Four charges are arranged with q1 = 1 nC at the bottom, q2 = 2 nC, q3 = -6 nC, q4 = 2 nC with q2 above-left of q1, q4 above-right of q1, and q3 above q1 between q2 and q4 (the angle from q2 to q4 is 90 degrees). What is the magnitude of the net force on the bottom charge q1 and its direction?

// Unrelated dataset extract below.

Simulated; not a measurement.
{"formula": "BiSbO4", "space_group": "C2/c", "property": "cell", "units": {"volume": "Å³ per atom", "a": "Å", "b": "Å", "c": "Å", "β": "degrees"}, "notes": ["The measured volume is a single paper's, mostly at room temperature, and other papers' can differ from it by 1 or 2%.", "A calculated cell leaves out zero-point and thermal expansion, unless its method names them.", "The starting structure is a measured one from the Crystallography Open Database, with 12 atoms in the primitive cell.", "The measured cell has been carried to the calculated one's setting, which needn't be its paper's.", "A method without structure_from relaxed the crystal itself. Its time sums all of its runs on this crystal, with any search of magnetic orders. A method with structure_from starts from that ground state, whose runs its time leaves out, and so does one with relaxed_again_from, which then relaxes the crystal by its own method. Runs on elements and free atoms, which many crystals share, are mostly left out too. Machines differ, so like runs' times can differ severalfold. K-points are counted before symmetry."], "measured": [{"quantity": "volume", "value": 12.86, "conditions": "at 293 K", "source": "Acta Chemica Scandinavica, 1995; COD 1558107"}, {"quantity": "a", "value": 12.029, "conditions": "at 293 K", "source": "Acta Chemica Scandinavica, 1995; COD 1558107"}, {"quantity": "b", "value": 4.878, "conditions": "at 293 K", "source": "Acta Chemica Scandinavica, 1995; COD 1558107"}, {"quantity": "c", "value": 5.452, "conditions": "at 293 K", "source": "Acta Chemica Scandinavica, 1995; COD 1558107"}, {"quantity": "β", "value": 105.29, "conditions": "at 293 K", "source": "Acta Chemica Scandinavica, 1995; COD 1558107"}], "calculated": {"the local density approximation": [{"method": "LDA", "program": "our DFT code", "values": {"volume": 12.62, "a": 11.89, "b": 4.896, "c": 5.421, "β": 106.34}, "minus_measured": {"volume": -0.24, "a": -0.139, "b": 0.018, "c": -0.031, "β": 1.05}, "volume_above_measured_percent": -1.9, "vCPU_hours": 0.11, "longest_run": "Our DFT code, LDA single point with band energies (12 atoms, 60 k-points, bands at 135 k-points): 26 s on 4 vCPUs (Intel Xeon)"}], "GGAs": [{"method": "AM05", "program": "VASP 6.6.1", "values": {"volume": 13.29, "a": 12.033, "b": 4.931, "c": 5.554, "β": 104.47}, "minus_measured": {"volume": 0.43, "a": 0.004, "b": 0.053, "c": 0.102, "β": -0.82}, "volume_above_measured_percent": 3.4}, {"method": "BLYP", "program": "our DFT code", "values": {"volume": 14.6, "a": 12.331, "b": 5.025, "c": 5.776, "β": 101.74}, "minus_measured": {"volume": 1.74, "a": 0.302, "b": 0.147, "c": 0.324, "β": -3.55}, "volume_above_measured_percent": 13.6, "vCPU_hours": 0.11, "longest_run": "Our DFT code, BLYP single point (12 atoms, 240 k-points): 24 s on 4 vCPUs (Intel Xeon)"}, {"method": "PBE", "program": "our DFT code", "values": {"volume": 13.86, "a": 12.167, "b": 4.974, "c": 5.653, "β": 103.47}, "minus_measured": {"volume": 1.0, "a": 0.138, "b": 0.096, "c": 0.201, "β": -1.82}, "volume_above_measured_percent": 7.8, "vCPU_hours": 0.094, "longest_run": "Our DFT code, PBE single point with band energies (12 atoms, 60 k-points, bands at 134 k-points): 27 s on 4 vCPUs (Intel Xeon)"}, {"method": "PBEsol", "program": "our DFT code", "values": {"volume": 13.07, "a": 11.998, "b": 4.934, "c": 5.501, "β": 105.59}, "minus_measured": {"volume": 0.21, "a": -0.031, "b": 0.056, "c": 0.049, "β": 0.3}, "volume_above_measured_percent": 1.6, "vCPU_hours": 0.1, "longest_run": "Our DFT code, PBEsol single point with band energies (12 atoms, 60 k-points, bands at 134 k-points): 24 s on 4 vCPUs (Intel Xeon)"}, {"method": "revPBE", "program": "our DFT code", "values": {"volume": 14.32, "a": 12.265, "b": 4.999, "c": 5.732, "β": 102.09}, "minus_measured": {"volume": 1.46, "a": 0.236, "b": 0.121, "c": 0.28, "β": -3.2}, "volume_above_measured_percent": 11.4, "vCPU_hours": 0.11, "longest_run": "Our DFT code, revPBE single point (12 atoms, 240 k-points): 24 s on 4 vCPUs (Intel Xeon)"}, {"method": "RPBE", "program": "our DFT code", "values": {"volume": 14.46, "a": 12.299, "b": 5.012, "c": 5.752, "β": 101.81}, "minus_measured": {"volume": 1.6, "a": 0.27, "b": 0.134, "c": 0.3, "β": -3.48}, "volume_above_measured_percent": 12.5, "vCPU_hours": 0.11, "longest_run": "Our DFT code, RPBE single point (12 atoms, 240 k-points): 23 s on 4 vCPUs (Intel Xeon)"}], "GGAs with dispersion forces": [{"method": "BEEF-vdW", "program": "VASP 6.6.1", "values": {"volume": 13.89, "a": 12.202, "b": 5.003, "c": 5.638, "β": 104.49}, "minus_measured": {"volume": 1.03, "a": 0.173, "b": 0.125, "c": 0.186, "β": -0.8}, "volume_above_measured_percent": 8.0}, {"method": "optB86b-vdW", "program": "VASP 6.6.1", "values": {"volume": 13.19, "a": 12.062, "b": 4.965, "c": 5.506, "β": 106.22}, "minus_measured": {"volume": 0.33, "a": 0.033, "b": 0.087, "c": 0.054, "β": 0.93}, "volume_above_measured_percent": 2.6}, {"method": "optB88-vdW", "program": "VASP 6.6.1", "values": {"volume": 13.38, "a": 12.105, "b": 4.986, "c": 5.538, "β": 106.07}, "minus_measured": {"volume": 0.52, "a": 0.076, "b": 0.108, "c": 0.086, "β": 0.78}, "volume_above_measured_percent": 4.1}, {"method": "PBE+D3", "program": "our DFT code", "values": {"volume": 13.22, "a": 12.059, "b": 4.958, "c": 5.519, "β": 105.88}, "minus_measured": {"volume": 0.36, "a": 0.03, "b": 0.08, "c": 0.067, "β": 0.59}, "volume_above_measured_percent": 2.9, "vCPU_hours": 0.083, "longest_run": "Our DFT code, PBE+D3 single point with band energies (12 atoms, 60 k-points, bands at 134 k-points): 27 s on 4 vCPUs (Intel Xeon)"}, {"method": "rev-vdW-DF2", "program": "VASP 6.6.1", "values": {"volume": 13.26, "a": 12.074, "b": 4.97, "c": 5.519, "β": 106.08}, "minus_measured": {"volume": 0.4, "a": 0.045, "b": 0.092, "c": 0.067, "β": 0.79}, "volume_above_measured_percent": 3.1}, {"method": "revPBE+D3", "program": "our DFT code", "values": {"volume": 13.11, "a": 12.061, "b": 4.952, "c": 5.491, "β": 106.36}, "minus_measured": {"volume": 0.25, "a": 0.032, "b": 0.074, "c": 0.039, "β": 1.07}, "volume_above_measured_percent": 2.0, "vCPU_hours": 0.1, "longest_run": "Our DFT code, revPBE+D3 single point with band energies (12 atoms, 60 k-points, bands at 134 k-points): 26 s on 4 vCPUs (Intel Xeon)"}, {"method": "rVV10", "program": "VASP 6.6.1", "values": {"volume": 13.66, "a": 12.177, "b": 5.028, "c": 5.579, "β": 106.24}, "minus_measured": {"volume": 0.8, "a": 0.148, "b": 0.15, "c": 0.127, "β": 0.95}, "volume_above_measured_percent": 6.3}, {"method": "vdW-DF-cx", "program": "VASP 6.6.1", "values": {"volume": 13.02, "a": 12.022, "b": 4.949, "c": 5.475, "β": 106.5}, "minus_measured": {"volume": 0.16, "a": -0.007, "b": 0.071, "c": 0.023, "β": 1.21}, "volume_above_measured_percent": 1.2}, {"method": "vdW-DF2", "program": "VASP 6.6.1", "values": {"volume": 14.54, "a": 12.362, "b": 5.079, "c": 5.739, "β": 104.41}, "minus_measured": {"volume": 1.68, "a": 0.333, "b": 0.201, "c": 0.287, "β": -0.88}, "volume_above_measured_percent": 13.1}, {"method": "vdW-DF3-opt2", "program": "VASP 6.6.1", "values": {"volume": 13.19, "a": 12.058, "b": 4.965, "c": 5.506, "β": 106.24}, "minus_measured": {"volume": 0.33, "a": 0.029, "b": 0.087, "c": 0.054, "β": 0.95}, "volume_above_measured_percent": 2.6}], "meta-GGAs": [{"method": "LAK", "program": "VASP 6.6.1", "values": {"volume": 13.6, "a": 12.176, "b": 4.961, "c": 5.582, "β": 104.56}, "minus_measured": {"volume": 0.74, "a": 0.147, "b": 0.083, "c": 0.13, "β": -0.73}, "volume_above_measured_percent": 5.7}, {"method": "MS2", "program": "VASP 6.6.1", "values": {"volume": 13.1, "a": 12.029, "b": 4.923, "c": 5.505, "β": 105.28}, "minus_measured": {"volume": 0.24, "a": 0.0, "b": 0.045, "c": 0.053, "β": -0.01}, "volume_above_measured_percent": 1.9}, {"method": "r²SCAN", "program": "our DFT code", "values": {"volume": 13.14, "a": 12.056, "b": 4.917, "c": 5.507, "β": 104.96}, "minus_measured": {"volume": 0.28, "a": 0.027, "b": 0.039, "c": 0.055, "β": -0.33}, "volume_above_measured_percent": 2.2, "vCPU_hours": 0.12, "longest_run": "Our DFT code, r²SCAN relaxation (12 atoms, 60 k-points, 6 steps): 23 s on 4 vCPUs (Intel Xeon)"}, {"method": "r²SCAN+D3", "program": "our DFT code", "values": {"volume": 12.92, "a": 12.012, "b": 4.904, "c": 5.464, "β": 105.6}, "minus_measured": {"volume": 0.06, "a": -0.017, "b": 0.026, "c": 0.012, "β": 0.31}, "volume_above_measured_percent": 0.5, "vCPU_hours": 0.13, "longest_run": "Our DFT code, r²SCAN+D3 relaxation (12 atoms, 60 k-points, 7 steps): 23 s on 4 vCPUs (Intel Xeon)"}, {"method": "r²SCAN+D4", "program": "our DFT code", "values": {"volume": 12.95, "a": 12.02, "b": 4.905, "c": 5.472, "β": 105.49}, "minus_measured": {"volume": 0.09, "a": -0.009, "b": 0.027, "c": 0.02, "β": 0.2}, "volume_above_measured_percent": 0.8, "vCPU_hours": 0.13, "longest_run": "Our DFT code, r²SCAN+D4 relaxation (12 atoms, 60 k-points, 7 steps): 22 s on 4 vCPUs (Intel Xeon)"}, {"method": "r²SCAN+rVV10", "program": "our DFT code", "values": {"volume": 12.88, "a": 12.012, "b": 4.904, "c": 5.456, "β": 105.82}, "minus_measured": {"volume": 0.02, "a": -0.017, "b": 0.026, "c": 0.004, "β": 0.53}, "volume_above_measured_percent": 0.2, "vCPU_hours": 0.15, "longest_run": "Our DFT code, r²SCAN+rVV10 single point (12 atoms, 60 k-points, spin-polarised): 23 s on 4 vCPUs (Intel Xeon)"}, {"method": "SCAN", "program": "VASP 6.6.1", "values": {"volume": 13.03, "a": 12.023, "b": 4.907, "c": 5.494, "β": 105.27}, "minus_measured": {"volume": 0.17, "a": -0.006, "b": 0.029, "c": 0.042, "β": -0.02}, "volume_above_measured_percent": 1.3}], "hybrid functionals": [{"method": "B3LYP", "program": "our DFT code", "values": {"volume": 13.88, "a": 12.184, "b": 4.948, "c": 5.653, "β": 102.26}, "minus_measured": {"volume": 1.02, "a": 0.155, "b": 0.07, "c": 0.201, "β": -3.03}, "volume_above_measured_percent": 7.9, "vCPU_hours": 0.43, "longest_run": "Our DFT code, B3LYP relaxation (12 atoms, 30 k-points, 8 steps): 38 s on 16 vCPUs (Intel Xeon)"}, {"method": "HSE06", "program": "our DFT code", "values": {"volume": 13.24, "a": 12.047, "b": 4.9, "c": 5.541, "β": 103.67}, "minus_measured": {"volume": 0.38, "a": 0.018, "b": 0.022, "c": 0.089, "β": -1.62}, "volume_above_measured_percent": 3.0, "vCPU_hours": 0.35, "longest_run": "Our DFT code, HSE06 relaxation (12 atoms, 30 k-points, 7 steps): 28 s on 16 vCPUs (Intel Xeon)"}, {"method": "HSE06+D3", "program": "our DFT code", "values": {"volume": 12.64, "a": 11.931, "b": 4.869, "c": 5.422, "β": 105.69}, "minus_measured": {"volume": -0.22, "a": -0.098, "b": -0.009, "c": -0.03, "β": 0.4}, "volume_above_measured_percent": -1.7, "vCPU_hours": 0.37, "longest_run": "Our DFT code, HSE06+D3 relaxation (12 atoms, 30 k-points, 7 steps): 31 s on 16 vCPUs (AMD EPYC)"}, {"method": "HSEsol", "program": "our DFT code", "values": {"volume": 12.75, "a": 11.939, "b": 4.87, "c": 5.449, "β": 105.01}, "minus_measured": {"volume": -0.11, "a": -0.09, "b": -0.008, "c": -0.003, "β": -0.28}, "volume_above_measured_percent": -0.8, "vCPU_hours": 1.9, "longest_run": "Our DFT code, HSEsol relaxation (12 atoms, 30 k-points, 8 steps): 5.0 min on 16 vCPUs (AMD EPYC)"}, {"method": "PBE0", "program": "our DFT code", "values": {"volume": 13.22, "a": 12.043, "b": 4.899, "c": 5.537, "β": 103.81}, "minus_measured": {"volume": 0.36, "a": 0.014, "b": 0.021, "c": 0.085, "β": -1.48}, "volume_above_measured_percent": 2.8, "vCPU_hours": 0.3, "longest_run": "Our DFT code, r²SCAN relaxation (12 atoms, 60 k-points, 6 steps): 23 s on 4 vCPUs (Intel Xeon)"}, {"method": "r²SCAN0", "program": "our DFT code", "values": {"volume": 12.85, "a": 11.991, "b": 4.871, "c": 5.46, "β": 104.71}, "minus_measured": {"volume": -0.01, "a": -0.038, "b": -0.007, "c": 0.008, "β": -0.58}, "volume_above_measured_percent": 0.0, "vCPU_hours": 0.37, "longest_run": "Our DFT code, r²SCAN0 relaxation (12 atoms, 30 k-points, 7 steps): 31 s on 16 vCPUs (AMD EPYC)"}, {"method": "r²SCANh", "program": "our DFT code", "values": {"volume": 13.02, "a": 12.029, "b": 4.897, "c": 5.487, "β": 104.84}, "minus_measured": {"volume": 0.16, "a": 0.0, "b": 0.019, "c": 0.035, "β": -0.45}, "volume_above_measured_percent": 1.2, "vCPU_hours": 0.3, "longest_run": "Our DFT code, r²SCANh relaxation (12 atoms, 30 k-points, 6 steps): 25 s on 16 vCPUs (AMD EPYC)"}]}, "without_a_value": [{"methods": ["r²SCAN-L in VASP"], "why": "Our set-up doesn't run it."}, {"methods": ["OFR2 in VASP"], "why": "Our set-up doesn't run it."}]}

The forces on q1 come from the other three charges and must be added as vectors (Coulomb’s law). Because q2 and q4 lie symmetrically about the vertical through q1, their horizontal components cancel. The vertical components of their repulsive forces point downward. The negative charge q3 sits above q1 and attracts q1 upward toward itself, giving a vertical force upward. Let the distance from q1 to q3 be a. Then q2 and q4 are at a√2 away from q1, since they form 45° directions from the vertical. The force magnitudes are: - F2 = F4 = k q1 q2 / (a√2)^2 = k q1 q2 /(2 a^2), with vertical components downward of F2_y = F2 · (a / (a√2)) = F2 / √2 for each, so combined downward from q2 and q4 is √2 F2 = k q1 q2 /(√2 a^2). - F3 = k q1 |q3| / a^2, directed upward toward q3. The net force on q1 is purely vertical and given by F_y = F3 − (downward from q2 and q4) = k q1 |q3| / a^2 − k q1 q2 /(√2 a^2) = (k q1 / a^2) [|q3| − q2/√2]. Plugging in q1 = 1 nC, q2 = 2 nC, |q3| = 6 nC, and using the distance a read from the diagram, the value comes out to about 1.14 × 10^-5 N directed upward (90° from the +x axis).